POLYMODAL FAULT PATTERNS IN THE NORTHWESTERN SECTOR OF PACHUCA RANGE, HIDALGO, MEXICO: IMPLICATIONS FOR TECTONIC AND STRUCTURAL EVOLUTION OF PACHUCA-REAL DEL MONTE DISTRICT
The Pachuca-Real de Monte Mining District (PRMD) is in the PR, and has been mined for more than 500 years as it contains more than 100 epithermal Au-Ag veins of intermediate sulphidation. A great amount of mining and geological studies had been done in the PRMD that remains unpublished or exists in the form of technical reports of Mexican Geological Survey. However, studies about structural geology are scarce and old as many of these were based on the classic analysis of faulting in two-dimensional with two sets of faults.
In this work we recognize multiple deformation events through field geologic mapping and structural analysis (kinematic analysis) in an area located 15 km to the west of the PRMD, between Actopan city and the mining area of San Jose Tepenene-Capula-Santa Rosa.

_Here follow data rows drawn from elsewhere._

# Properties predicted by machine learning for materials that may not exist (not simulated directly)

## tetragonal Ac2Te8Zn5 (I-4m2)
ML-r2SCAN+rVV10 results
C44: 23.0 GPa

## rhombohedral Ca3Ge4Mg7 (R-3m)
ML-r2SCAN results
C44: 34.5 GPa

## hexagonal AgBCaNi3 (P6/mmm)
ML-r2SCAN results
C44: 51.1 GPa

## tetragonal ScZn12 (I4/mmm)
ML-r2SCAN results
C44: 64.4 GPa

## Mg6In22Sn5 (P4/mmm)
ML-r2SCAN results
C44: 8.2 GPa

## orthorhombic BeC6Co2Mo5Ru4 (Pnma)
ML-r2SCAN results
C44: 159.2 GPa

## Mg2Ti4CRu (P-3m1)
ML-r2SCAN results
C44: 37.9 GPa

## tetragonal BiNb2Si2 (I4/mmm)
ML-r2SCAN results
C44: 56.8 GPa

## orthorhombic IrScSi (Pnma)
ML-r2SCAN results
C44: 117.1 GPa

## tetragonal Bi2Ce4Sn (I-42d)
ML-r2SCAN+rVV10 results
C44: 24.8 GPa

## rhombohedral CGaV2 (R-3m)
ML-r2SCAN results
C44: 124.1 GPa

## tetragonal FeNbPt2 (P4/mmm)
ML-r2SCAN results
C44: 135.4 GPa

## triclinic C20H14I4O4 (P-1)
ML-r2SCAN+rVV10 results
C44: 8.5 GPa

## orthorhombic LaY3 (Fmmm)
ML-r2SCAN results
C44: 23.3 GPa

## orthorhombic CrFeInO4 (Imma)
ML-r2SCAN+U results
C44: 76.2 GPa

## La4MgGa7FeNi (P-3m1)
ML-r2SCAN results
C44: 40.3 GPa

The fault patterns reveal the existence of multiple deformations and complex faulting with more than four sets of faults in the studied area. A minimum of three deformational phases were identified, an WNW-ESE oblique lateral faulting (phase 1), polymodal faulting (phase 2) and N-S extensional phase (phase 3). The structural results obtained are important to understand the tectonic evolution, spatial distribution of hydrothermal alterations and mineralization in the western part of Pachuca range.